CAIRO (AP) - Their mothers and sisters cried with joy and women from the neighborhood ululated as 46 Yemeni detainees walked free on Tuesday after months or years spent in detention in one of several prisons controlled by the United Arab Emirates in southern Yemen.
It was the third batch of prisoners released after The Associated Press revealed that hundreds of Yemenis swept up in anti-terror raids by Emirati-backed forces have been subjected to torture and sexual abuse aimed at brutalizing the detainees and extracting “confessions” as part of a U.S.-backed anti-terror campaign.
Images posted on social media show the freed men grinning and flashing V signs for victory as their loved ones and neighbors hugged and kissed them in the southern port city of Aden.
The saga of the detainees from the Beir Ahmed prison in Aden is linked to the brutal civil war that has roiled the Arab world’s poorest country, where a Saudi-led coalition, of which the UAE is a leading member, is at war with Iran-aligned rebels known as Houthis, who control the capital.
Prosecutor Mohammed Ali Saleh confirmed the release of the 46 on Tuesday, without elaborating, while the detainees themselves gave The Associated Press a list with their names.
Among them was 23-year-old Saddam al-Azazi, held since June of last year. His mother said she fainted when she heard the news and that her daughters had to carry her to see him.
“I walked two steps and my legs couldn’t carry me anymore,” she said, declining to give her name, fearing for her family. “When my son hugged me, all the neighbors in all the houses were ululating and crying at the same time.”
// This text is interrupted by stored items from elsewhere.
Crystal	Symmetry	System	Method	Remark	Result	expt.
Zr2CN	P-3m1	neutral carbon-site vacancy (V_C) (site 1 of 2), supercell size: 36 atoms	SCAN	-	density of electronic states g(E) within roughly 0.4 eV on either side of the Fermi level 0.261 states/eV per atom	-
HfTiS2Se2	P-3m1	tantalum atom occupying a hafnium lattice site (Ta_Hf), 1 out of 4	PBE+D3(BJ)	doubtful	density of electronic states g(E) within roughly 0.4 eV on either side of the Fermi level 0.304 states/eV per atom	-
YCo2Au2As2	Pm	-	DFT (PBEsol)	-	density of electronic states g(E) within roughly 0.4 eV on either side of the Fermi level 0.734 states/eV per atom; spin polarization ratio near the Fermi energy -3.87 %	-
NbW	Cmmm	neutral oxygen interstitial defect (O_i), supercell size: 32 atoms	DFT (r2SCAN)	-	density of electronic states g(E) within roughly 0.4 eV on either side of the Fermi level 0.574 states/eV per atom	-
LuFeGaO4	R3m	neutral hydrogen interstitial defect (H_i), supercell size: 28 atoms	DFT (PBE)	doubtful	density of electronic states g(E) within roughly 0.4 eV on either side of the Fermi level 0.220 states/eV per atom; spin polarization ratio near the Fermi energy -90.19 %; highest spin moment of any atom 3.626 μ_B	-
NbSnS2	P6_3/mmc	neutral tin-site vacancy (V_Sn), supercell size: 32 atoms	DFT (r2SCAN)	-	density of electronic states g(E) within roughly 0.4 eV on either side of the Fermi level 0.402 states/eV per atom	-
TiTaNbC3	I4mm	-	DFT (PBE)	-	density of electronic states g(E) within roughly 0.4 eV on either side of the Fermi level 0.331 states/eV per atom	-
CoZnO2	P-4m2	neutral cobalt-on-zinc antisite defect (Co_Zn), supercell size: 32 atoms	DFT (r2SCAN)	-	density of electronic states g(E) within roughly 0.4 eV on either side of the Fermi level 0.041 states/eV per atom; spin polarization ratio near the Fermi energy 5.57 %; net spin magnetization integrated over the cell 3.001 μ_B; highest spin moment of any atom 2.315 μ_B	-
TiTaSi4	Amm2	neutral Si vacancy (site 2 of 4), 30-atom cell	DFT (PBE)	-	density of electronic states g(E) within roughly 0.4 eV on either side of the Fermi level 0.316 states/eV per atom	-
ordered Hf0.5Zr0.5Si	Pmc2_1	-	DFT (PBEsol)	-	density of electronic states g(E) within roughly 0.4 eV on either side of the Fermi level 0.291 states/eV per atom	-
hexagonal NiS	-	-	DFT (PBEsol)	-	density of electronic states g(E) within roughly 0.4 eV on either side of the Fermi level 0.702 states/eV per atom	-
AuAg7	Pmm2	neutral silver-site vacancy (V_Ag) (site 1 of 7), supercell size: 32 atoms	DFT (PBE)	-	density of electronic states g(E) within roughly 0.4 eV on either side of the Fermi level 0.262 states/eV per atom	-
AgCuSn	I4/mmm	Zn substituting for Sn, 25% Zn	SCAN	-	density of electronic states g(E) within roughly 0.4 eV on either side of the Fermi level 0.333 states/eV per atom	-
NbS	P-3m1	-	DFT (r2SCAN)	-	density of electronic states g(E) within roughly 0.4 eV on either side of the Fermi level 0.603 states/eV per atom	-
Ta2NbC3	P-3m1	neutral carbon-site vacancy (V_C) (next to 6 Ta), supercell size: 24 atoms	DFT (r2SCAN)	-	density of electronic states g(E) within roughly 0.4 eV on either side of the Fermi level 0.349 states/eV per atom	-
rocksalt TaC	-	-	DFT (LDA)	doubtful	density of electronic states g(E) within roughly 0.4 eV on either side of the Fermi level 0.304 states/eV per atom	-
ZrTiN2	Amm2	-	DFT (r2SCAN)	-	density of electronic states g(E) within roughly 0.4 eV on either side of the Fermi level 0.395 states/eV per atom	-
monoclinic TaS3	P21/m	P substituting for S (site 6 of 9), 1 in 36	DFT (r2SCAN)	-	density of electronic states g(E) within roughly 0.4 eV on either side of the Fermi level 0.114 states/eV per atom	-
L10 PdPt	-	neutral palladium-site vacancy (V_Pd), supercell size: 32 atoms	DFT (PBEsol)	-	density of electronic states g(E) within roughly 0.4 eV on either side of the Fermi level 1.467 states/eV per atom	-
NbWS2Se2	P-6m2	-	DFT (LDA)	doubtful	density of electronic states g(E) within roughly 0.4 eV on either side of the Fermi level 0.397 states/eV per atom	-
InAlNSb	R3m	neutral aluminum interstitial (Al_i), supercell size: 28 atoms	DFT (PBE)	-	density of electronic states g(E) within roughly 0.4 eV on either side of the Fermi level 0.224 states/eV per atom	-
Pd5CdAs	P4/mmm	-	DFT (PBEsol)	-	density of electronic states g(E) within roughly 0.4 eV on either side of the Fermi level 0.368 states/eV per atom	-
ScFeGe	P31m	-	DFT (PBEsol)	-	density of electronic states g(E) within roughly 0.4 eV on either side of the Fermi level 0.973 states/eV per atom; spin polarization ratio near the Fermi energy -45.04 %; highest spin moment of any atom 1.930 μ_B	ScFeGe (P-62m): ordered moment = 0.53 μB (for Fe, at 4 K, by neutron diffraction, on a single crystal)
HfZrTi2Si8	Cm	niobium atom occupying a titanium lattice site (Nb_Ti), 1 out of 4	DFT (r2SCAN)	-	density of electronic states g(E) within roughly 0.4 eV on either side of the Fermi level 0.299 states/eV per atom	-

| crystal | symmetry | theory | result |
|---|---|---|---|
| RuSbPo | P21/c | r2SCAN meta-GGA | 6p orbital population per Po atom (occupied states) 3.9; barycentre of the filled part of the Po 6p band referenced to the valence band edge Ev -3.62 eV |
| CaAgZn2Ga2 | P-3m1 | r2SCAN meta-GGA | 4p orbital population per Ga atom (occupied states) 3.1; gallium 4p band centre (filled states only, Fermi level at zero) -2.72 eV |
| MgHf4In5 | P4/mmm | r2SCAN meta-GGA | 5d orbital population per Hf atom (occupied states) 3.1; hafnium 5d band centre (filled states only, Fermi level at zero) -1.80 eV; 5s orbital population per In atom (occupied states) 1.1; indium 5s band centre (filled states only, Fermi level at zero) -6.20 eV; 5p orbital population per In atom (occupied states) 2.4; indium 5p band centre (filled states only, Fermi level at zero) -3.15 eV |
| ordered Cs1.5Na0.5UTe3 | C2/m | r2SCAN+rVV10 | 5p orbital population per Cs atom (occupied states) 6.0; cesium 5p band centre (filled states only, Fermi level at zero) -9.18 eV; 6d orbital population per U atom (occupied states) 2.4; 5f orbital population per U atom (occupied states) 2.9; uranium 5f band centre (filled states only, Fermi level at zero) -0.81 eV; 5s orbital population per Te atom (occupied states) 1.7 |
| TiPd6Hg | P4/mmm | r2SCAN meta-GGA | 3d orbital population per Ti atom (occupied states) 2.6; titanium 3d band centre (filled states only, Fermi level at zero) -2.48 eV; 4d orbital population per Pd atom (occupied states) 9.4; palladium 4d band centre (filled states only, Fermi level at zero) -2.64 eV; 5d orbital population per Hg atom (occupied states) 9.9; mercury 5d band centre (filled states only, Fermi level at zero) -7.36 eV |
| CaBiVO5 | P21/c | r2SCAN meta-GGA | 6s orbital population per Bi atom (occupied states) 1.7; barycentre of the filled part of the Bi 6s band referenced to the valence band edge Ev -7.67 eV; 6p orbital population per Bi atom (occupied states) 1.3; barycentre of the filled part of the Bi 6p band referenced to the valence band edge Ev -3.04 eV; 3d orbital population per V atom (occupied states) 2.9; barycentre of the filled part of the V 3d band referenced to the valence band edge Ev -3.15 eV |
| Cs4RbH5 | R-3m | r2SCAN+rVV10 | 5p orbital population per Cs atom (occupied states) 6.0; barycentre of the filled part of the Cs 5p band referenced to the valence band edge Ev -8.44 eV; 4p orbital population per Rb atom (occupied states) 6.0; barycentre of the filled part of the Rb 4p band referenced to the valence band edge Ev -10.75 eV; 1s orbital population per H atom (occupied states) 1.6; barycentre of the filled part of the H 1s band referenced to the valence band edge Ev -0.68 eV |
| LaRhAu | Pmma | r2SCAN meta-GGA | 5d orbital population per La atom (occupied states) 2.0; lanthanum 5d band centre (filled states only, Fermi level at zero) -2.69 eV; 4f orbital population per La atom (occupied states) 0.2; lanthanum 4f band centre (filled states only, Fermi level at zero) -2.18 eV; 4d orbital population per Rh atom (occupied states) 8.3; rhodium 4d band centre (filled states only, Fermi level at zero) -2.49 eV |
| Sr3Te2S | P-3m1 | r2SCAN+rVV10 | 5s orbital population per Te atom (occupied states) 1.8; barycentre of the filled part of the Te 5s band referenced to the valence band edge Ev -9.75 eV; 5p orbital population per Te atom (occupied states) 5.4; barycentre of the filled part of the Te 5p band referenced to the valence band edge Ev -1.31 eV; 3p orbital population per S atom (occupied states) 5.4; barycentre of the filled part of the S 3p band referenced to the valence band edge Ev -2.04 eV |
| BaRh2O4 | Pmmn | r2SCAN meta-GGA | 5p orbital population per Ba atom (occupied states) 5.8; barycentre of the filled part of the Ba 5p band referenced to the valence band edge Ev -12.54 eV; 4d orbital population per Rh atom (occupied states) 7.3; barycentre of the filled part of the Rh 4d band referenced to the valence band edge Ev -2.35 eV; 2p orbital population per O atom (occupied states) 4.9; barycentre of the filled part of the O 2p band referenced to the valence band edge Ev -4.32 eV |
| Ce3Rh2Si2 | Pbcm | r2SCAN meta-GGA | 3p orbital population per Si atom (occupied states) 2.8; silicon 3p band centre (filled states only, Fermi level at zero) -2.56 eV |
| Y5NiZn4 | P4/mmm | r2SCAN meta-GGA | 4d orbital population per Y atom (occupied states) 2.5; yttrium 4d band centre (filled states only, Fermi level at zero) -1.80 eV; 3d orbital population per Ni atom (occupied states) 8.9; nickel 3d band centre (filled states only, Fermi level at zero) -1.74 eV; 3d orbital population per Zn atom (occupied states) 9.9; zinc 3d band centre (filled states only, Fermi level at zero) -7.23 eV |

First-principles data

We ran r2SCAN+rVV10 on C32H32N2 (P-1) and found that its d$_{NN}$(C–H) is 1.08 Å, its closest C–C contact distance is 1.38 Å and its d$_{NN}$(C–N) is 1.38 Å. When orthorhombic Sc$_4$As$_3$P (Cmmm, no. 65) is calculated with DFT-r2SCAN, the d$_{NN}$(Sc–P) is 2.69 Å and the d$_{NN}$(Sc–As) is 2.72 Å. When rhombohedral SnPbCl$_6$ (R$\bar{3}$, no. 148) is calculated with r2SCAN+rVV10, the d$_{NN}$(Sn–Cl) is 2.45 Å and the d$_{NN}$(Pb–Cl) is 2.91 Å. We ran r2SCAN+rVV10 on triclinic NbS$_2$ICl (P$\bar{1}$, no. 2) and found that its closest S–S contact distance is 2.02 Å, its d$_{NN}$(Nb–S) is 2.47 Å, its d$_{NN}$(Nb–Cl) is 2.57 Å and its d$_{NN}$(Nb–I) is 2.96 Å. We ran r2SCAN+rVV10 on monoclinic C$_{13}$H$_9$BF$_2$N$_2$O (Cc, no. 9) and found that its d$_{NN}$(C–H) is 1.08 Å, its d$_{NN}$(C–N) is 1.34 Å, its closest C–C contact distance is 1.35 Å, its d$_{NN}$(C–O) is 1.35 Å and its d$_{NN}$(B–F) is 1.39 Å. When orthorhombic Ni$_2$LaSi (Cmcm, no. 63) is calculated with DFT-r2SCAN, the d$_{NN}$(Ni–Si) is 2.31 Å and the d$_{NN}$(La–Ni) is 3.02 Å. We ran DFT-r2SCAN on cubic V$_7$Ge (Pm$\bar{3}$, no. 200) and found that its closest V–V contact distance is 2.31 Å and its d$_{NN}$(V–Ge) is 2.66 Å. We ran DFT-r2SCAN on orthorhombic PtNi$_5$ (Amm2, no. 38) and found that its closest Ni–Ni contact distance is 2.39 Å and its d$_{NN}$(Ni–Pt) is 2.55 Å. When La4As2TeSe (P2/m) is calculated with r2SCAN+rVV10, the d$_{NN}$(La–As) is 3.01 Å, the d$_{NN}$(La–Se) is 3.16 Å and the d$_{NN}$(La–Te) is 3.22 Å. We ran DFT-r2SCAN on Mn5Rh6Ge (Immm) and found that its d$_{NN}$(Rh–Ge) is 2.57 Å and its d$_{NN}$(Mn–Rh) is 2.60 Å. When NaCeCuTe3 (Cmcm) is calculated with r2SCAN+rVV10, the d$_{NN}$(Cu–Te) is 2.60 Å, the d$_{NN}$(Ce–Te) is 3.06 Å and the d$_{NN}$(Na–Te) is 3.28 Å. When orthorhombic Ag$_2$CoLa$_5$ (Pbam, no. 55) is calculated with DFT-r2SCAN, the d$_{NN}$(La–Co) is 2.65 Å and the d$_{NN}$(La–Ag) is 3.11 Å. When Rb2CdSnCl6 (R-3) is calculated with r2SCAN+rVV10, the d$_{NN}$(Cd–Cl) is 2.61 Å, the d$_{NN}$(Sn–Cl) is 2.78 Å and the d$_{NN}$(Rb–Cl) is 3.29 Å. When monoclinic UPb$_2$CaS$_6$ (P2$_1$/c, no. 14) is calculated with r2SCAN+rVV10, the d$_{NN}$(U–S) is 2.55 Å, the d$_{NN}$(Ca–S) is 2.77 Å and the d$_{NN}$(Pb–S) is 2.82 Å. We ran DFT-r2SCAN on monoclinic Sn$_2$IrRhNb$_2$ (Pm, no. 6) and found that its d$_{NN}$(Rh–Sn) is 2.66 Å, its d$_{NN}$(Nb–Ir) is 2.67 Å, its d$_{NN}$(Nb–Rh) is 2.67 Å and its d$_{NN}$(Ir–Sn) is 2.68 Å. We ran r2SCAN+rVV10 on monoclinic Pu$_2$PaCs$_3$Se$_6$ (C2/m, no. 12) and found that its d$_{NN}$(Pa–Se) is 2.90 Å, its d$_{NN}$(Pu–Se) is 2.98 Å and its d$_{NN}$(Cs–Se) is 3.57 Å. We ran DFT-r2SCAN on ZrTiPdAu (P4mm) and found that its d$_{NN}$(Ti–Au) is 2.73 Å and its d$_{NN}$(Zr–Pd) is 2.79 Å. When monoclinic IrFr$_3$F$_6$ (C2/m, no. 12) is calculated with DFT-r2SCAN, the d$_{NN}$(Ir–F) is 2.02 Å and the d$_{NN}$(Fr–F) is 2.90 Å. When triclinic C$_{16}$H$_{28}$N$_6$O$_{18}$P$_4$Zn$_2$ (P$\bar{1}$, no. 2) is calculated with r2SCAN+rVV10, the d$_{NN}$(H–O) is 0.98 Å, the d$_{NN}$(N–H) is 1.04 Å, the d$_{NN}$(H–C) is 1.08 Å, the d$_{NN}$(C–O) is 1.25 Å, the d$_{NN}$(N–C) is 1.33 Å and the d$_{NN}$(P–O) is 1.50 Å. When rhombohedral Zn$_2$La$_2$I (R$\bar{3}$m, no. 166) is calculated with r2SCAN+rVV10, the closest Zn–Zn contact distance is 2.55 Å, the d$_{NN}$(La–Zn) is 3.11 Å and the d$_{NN}$(La–I) is 3.44 Å. We ran DFT-r2SCAN on tetragonal RhNiScSi$_3$ (I4/mmm, no. 139) and found that its d$_{NN}$(Ni–Si) is 2.23 Å, its d$_{NN}$(Rh–Si) is 2.36 Å and its d$_{NN}$(Sc–Si) is 2.95 Å. We ran r2SCAN+rVV10 on rhombohedral PtK$_6$As$_2$ (R$\bar{3}$m, no. 166) and found that its d$_{NN}$(Pt–As) is 2.51 Å, its d$_{NN}$(K–As) is 3.25 Å and its closest K–K contact distance is 3.35 Å. We ran r2SCAN+rVV10 on rhombohedral TaHPo$_2$ (R3m, no. 160) and found that its d$_{NN}$(Ta–H) is 2.12 Å, its d$_{NN}$(H–Po) is 2.91 Å and its d$_{NN}$(Ta–Po) is 2.91 Å. When trigonal Pt$_2$LaCaSi$_2$ (P$\bar{3}$m1, no. 164) is calculated with DFT-r2SCAN, the d$_{NN}$(Pt–Si) is 2.39 Å, the d$_{NN}$(Ca–Pt) is 3.21 Å and the d$_{NN}$(La–Si) is 3.27 Å. We ran DFT-r2SCAN on triclinic Cs$_7$Ca$_4$N$_{45}$ (P$\bar{1}$, no. 2) and found that its closest N–N contact distance is 1.16 Å, its d$_{NN}$(Ca–N) is 2.38 Å and its d$_{NN}$(Cs–N) is 3.20 Å. We ran DFT-r2SCAN on orthorhombic Sn$_2$PdBa (Cmcm, no. 63) and found that its d$_{NN}$(Pd–Sn) is 2.70 Å and its d$_{NN}$(Ba–Sn) is 3.63 Å. We ran DFT-r2SCAN on orthorhombic Al$_8$Zn$_3$Y$_3$ (Immm, no. 71) and found that its d$_{NN}$(Zn–Al) is 2.55 Å, its closest Al–Al contact distance is 2.59 Å, its d$_{NN}$(Y–Zn) is 3.09 Å and its d$_{NN}$(Y–Al) is 3.13 Å. When tetragonal InAg$_3$Sr$_2$Sb$_4$ (P$\bar{4}$m2, no. 115) is calculated with r2SCAN+rVV10, the d$_{NN}$(Ag–Sb) is 2.68 Å, the d$_{NN}$(In–Sb) is 2.91 Å and the d$_{NN}$(Sr–Sb) is 3.60 Å. When cubic CuNiTiSc (F$\bar{4}$3m, no. 216) is calculated with DFT-r2SCAN, the d$_{NN}$(Sc–Cu) is 2.69 Å, the d$_{NN}$(Sc–Ni) is 2.69 Å and the d$_{NN}$(Ti–Ni) is 2.69 Å. When hexagonal Ga$_6$In$_2$Mg (P6/mmm, no. 191) is calculated with DFT-r2SCAN, the closest Ga–Ga contact distance is 2.72 Å, the closest In–In contact distance is 2.91 Å and the closest Mg–Mg contact distance is 2.91 Å. When Mg5Pd6Sn (Cmmm) is calculated with DFT-r2SCAN, the d$_{NN}$(Mg–Pd) is 2.73 Å and the d$_{NN}$(Pd–Sn) is 2.76 Å. We ran r2SCAN+rVV10 on triclinic C$_{12}$H$_7$BrN$_2$O$_2$S (P$\bar{1}$, no. 2) and found that its d$_{NN}$(C–H) is 1.08 Å, its d$_{NN}$(C–O) is 1.21 Å, its d$_{NN}$(C–N) is 1.30 Å, its closest C–C contact distance is 1.37 Å, its d$_{NN}$(C–S) is 1.72 Å and its d$_{NN}$(C–Br) is 1.87 Å.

Other prisoners despaired at not being included among those released, with one trying to kill himself by taking pills, according to two witnesses who spoke to the AP on condition of anonymity out of fear of reprisals. Prison officials could not immediately be reached for comment.
According to AP reporting, in an incident on March 10, inmates in Beir Ahmed were forced to undress as Emirati officers searched their anal cavities, claiming to be looking for contraband cellphones.
Drawings smuggled out by a Yemeni detainee at Beir Ahmed gave a grim glimpse into a hidden world of flagrant human rights abuses by UAE officers acting with impunity in several other prisons.
The drawings - made on plastic plates - show a man hanging naked from chains while being subjected to electric shocks, another inmate on the floor surrounded by snarling dogs as several people kick him, and graphic depictions of anal rape.
Another mother said she was “extremely happy” to see her son released, but that he was limping and suffering from back pain. She did not provide further details, and spoke on condition of anonymity, fearing retribution.
Her son has been in detention since March last year. She said a prosecutor ordered him and the other prisoners freed three months ago, but the order was only carried out Tuesday.
Families in Aden and the southern city of Mukalla have been holding near daily demonstrations calling on the coalition to implement the prosecutor’s orders and free their sons after they were cleared of any accusations. A father of one of the detainees showed the AP a document from the state prosecutor instructing other prosecutors to implement the release order.
The UAE has denied it runs prisons in Yemen, insisting the Yemeni government is in full control. But Yemen’s Interior Minister Ahmed al-Maysari says he has no control over the prisons.
The AP first asked the Pentagon about the abuses a year ago, but despite reports of torture documented by the AP from former and current detainees, human rights groups and the United Nations, the Pentagon said the United States has seen no evidence of detainee abuse in Yemen. U.S. officials have acknowledged that American forces receive intelligence from UAE partners and have participated in interrogations in Yemen.